Bookends

Perhaps the strangest thing to be said about Goat Island Performance Group's new book is that it can teach you how to fix a toilet.
It's an accidental bonus to be sure, and not something you'd expect to find in an avant-garde theater group's reading companion. Yet there it is in company member Lin Hixson's chapter about the exercises she put the rest of the group through as they prepared their new show, When will the September roses bloom? Last night was only a comedy. This lesson in bathroom repair illustrates how Goat Island members will get their ideas from nearly anywhere.
The book, Frakcija (self-published, $10), also works as an instruction manual on how to put on a Goat Island show: Read a lot of mid-20th-century German poetry, think a lot about math, and then put it all together in a carefully crafted stage show that incorporates dance, spoken word and theater. The group will read from the book Saturday 26 as part of the PAC/edge Festival before returning the next week to perform the piece. After the show, there are plans to compile a part II to Frakcija, discussing the show.
Frakcija is such an eclectic mix of writing that to call it a book is a bit like calling a homemade mix-tape an album. It's a loose compilation of booklets containing interviews, thoughts on the rehearsal and development process and reproduced notebook pages, all beautifully packaged in stark pinks and blacks. Think of it as DVD extras for Chicago's fringe pioneers.
Thanks to a little cross-pollination, Goat Island shares a family tree with the Neo-Futurists. Fans of the Neo-Futurists' signature show Too Much Light Makes the Baby Go Blind are partially attracted to the show because of its ever-changing nature. The cast does its best to run through 30 plays in 60 minutes, and thanks to a dice roll at the end of the show, as many as 12 plays can change from week to week.
Such shape-shifting has given the Neo-Futurists enough material to publish a third book, following the 2002 release of Neo-Solo:131 Neo-Futurist Solo Plays. With 200 More Neo-Futurist Plays (Hope and Nonthings, $16), the group drops the solo act and reprints ensemble plays from 1993 to 2002. It's easy to forget during the show—while watching the ensemble dash around the stage—just how well-crafted the plays really are. It's no insult to the company's acting chops to say its members are writers first, actors second.
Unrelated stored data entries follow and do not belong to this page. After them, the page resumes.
Computed values

[DFT (PBE)] CuCsF2 (R-3m): mean electron effective mass = 0.53 m_e
[DFT (LDA)] Ni3PtSi4 (R3), ε_[0001] = +2.4%, uniaxial: lattice constant a = 6.406 Å, lattice constant c = 8.019 Å, density = 8.451 g/cm³, mean distance to the nearest neighbour = 2.352 Å, shortest distance from Si to its first shell of neighbours = 2.330 Å, longest distance from Si to its first shell of neighbours = 2.979 Å
[DFT (PBEsol)] γ-copper(I) bromide (F-43m), biaxial ε_∥ = -1%, (111) plane (remark: without LO-TO splitting): highest zone-center phonon frequency = 155 cm-1; vs experimental value: unstrained CuBr (F-43m): highest zone-centre phonon 135 cm⁻¹ (77 K, inelastic neutron scattering)
[DFT (PBE)] Al2NP (Pmc2_1): longitudinal speed of sound in a polycrystal = 8.755 km/s, transverse speed of sound in a polycrystal = 4.909 km/s, elastic Debye temperature = 659.5 K
[DFT (PBEsol)] Ir4SiGe (P-6m2): density of states within about 0.2 eV of the Fermi level = 0.484 states/eV per atom
[MACE-MPA-0 (machine-learned potential)] ordered Cd0.5Zn0.5O (P3m1), biaxial ε_∥ = +0.5%, (0001) plane (remark: without LO-TO splitting): highest zone-center phonon frequency = 507 cm-1
[rev-vdW-DF2] BiAgNCl (R3m), external pressure of 2 GPa: calculated smallest direct gap = 1.361 eV
[AM05] ordered Mg0.25Zn0.75Se (P3m1): volume = 23 Å³/atom
[PBE+D3(BJ)] BeBi2TiO6 (P4mm) (remark: doubtful): mean electron effective mass = 0.31 m_e
[DFT (PBEsol)] Nb2Zr4CN5 (Pm), biaxial ε_∥ = +1%, (100) plane: density of states within about 0.4 eV of the Fermi level = 0.346 states/eV per atom, energy relative to the unstrained cell = 3.569 meV/atom, mean in-plane stress, positive in tension = 5.085 GPa
[optB88-vdW] W3NbS8 (Pmm2): volume = 19 Å³/atom
[GFN1-xTB (tight binding)] Ni2PtCoSi4 (Pm) (remark: doubtful: it relaxed to a cell whose proportions differ from the given one's by over 8%): volume = 14 Å³/atom
[PET-OMat-S (machine-learned potential)] NbCu (Pm-3m): elastic constant C11 = 135.0 GPa, elastic constant C12 = 170.9 GPa, elastic constant C44 = 61.49 GPa
[DFT (r2SCAN)] Cr4Sc2O9 (Pbam): largest spin moment on one atom = 2.860 μB
[DFT (PBE)] hafnium nitride (P6_3/mmc): density of states at the Fermi level = 0.278 states/eV per atom
[vdW-DF-C09] AlIn3P2As2 (Cm), biaxial ε_∥ = -1%, (001) plane: hole mass (harmonic mean over directions) = 0.129 m_e
[RPBE] HgTm (Pm-3m): net magnetic moment = 0.8 μB/atom
[PET-OMAD-S (machine-learned potential)] Al4PAs3 (I-42m): elastic constant C44 = 49.12 GPa, Poisson's ratio (Hill average) = 0.276, Vickers hardness (empirical estimate) = 5.626 GPa, longitudinal speed of sound in a polycrystal = 5.959 km/s, transverse speed of sound in a polycrystal = 3.313 km/s, elastic Debye temperature = 390.6 K
[r2SCAN+D3(BJ)] AgAsSe2 (R-3m), external pressure of 1.5 GPa: volume = 21 Å³/atom; vs experimental value: AgAsSe2 (R-3m) at ambient pressure: volume 22.54 Å³/atom (diffraction)
[PBEsol+D3(BJ)] AlIn2N2As (P3m1): formation energy = -0.1 eV/atom
[DFT (PBE)] Mn4O5 (Cmcm) (remark: not the ground state): net magnetic moment = 1.9 μB/atom
[HSE06@PBE] ordered Ga1.5In0.5O3 (Cm): calculated band gap = 3.3 eV; vs experimental value: Ga1.5In0.5O3 (alloy): band gap 4.55 eV (film)
[DFT (PBE)] NiFeV6 (Pm-3) (remark: doubtful: the average over energy may be far from the value at the Fermi level itself, and can even change the other way): density of states within about 0.2 eV of the Fermi level = 0.866 states/eV per atom
[GFN1-xTB (tight binding)] NbWSe2S2 (P3m1): volume = 18 Å³/atom
[DFT (PBEsol)] ScBi2LaO6 (R3) (remark: doubtful: it includes the strain energy of another functional's geometry): formation energy = -2.2 eV/atom
[r2SCAN+SOC] MoTa3S7Se (P3m1) (remark: doubtful): density of states within about 0.4 eV of the Fermi level = 0.442 states/eV per atom
[PET-OMat-S (machine-learned potential)] ordered Ga0.5Al0.5Sb (P3m1): volume = 30 Å³/atom
[DFT (PBE)] Fe8Co5Pd3 (Cmm2), +3% biaxial strain in the (001) plane, other dimensions held: net magnetic moment = 2.1 μB/atom
[DFT (r2SCAN)] magnesium metavanadate (Fm-3m): volume = 11 Å³/atom; vs experimental value: MgV2O6 (C2/m): volume 11.28 Å³/atom (diffraction)
[PBE+U] PtEuLi4 (Pmma): net magnetic moment = 0.0 μB/atom
[DFT (PBEsol)] Zr3N (P6322): formation energy = -1.1 eV/atom
[DFT (PBE)] Ruddlesden-Popper Sr2TiO4 (I4/mmm), at 10 GPa: volume = 13 Å³/atom; vs experimental value: Sr2TiO4 (I4/mmm) at ambient pressure: volume 13.58 Å³/atom (diffraction)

Thankfully, none of the Neo-Futurists' humor or ingenuity is lost on the page. Take, for example, Ayun Halliday's Play to Terrify You. It's five people on stage, describing various nightmarish scenarios: a man under your bed, a killer with a bloody hook, and a clown who comes through drains and toilets to kill you. It's a funny and quirky run-through of all the typical summer-camp ghost stories. Yet somehow, because it's a Neo-Futurist play, the group is able to make it personal to adults. The last actor tells the audience, "This play will terrify you later tonight when you're in bed alone and if you don't go to bed alone, don't be so smug. The toilet man will get you later."—Jonathan Messinger
Goat Island reads from Frakcija Sunday 26 at 6pm at the Athenaeum Theatre. The Neo-Futurists perform TMLMBGB every weekend.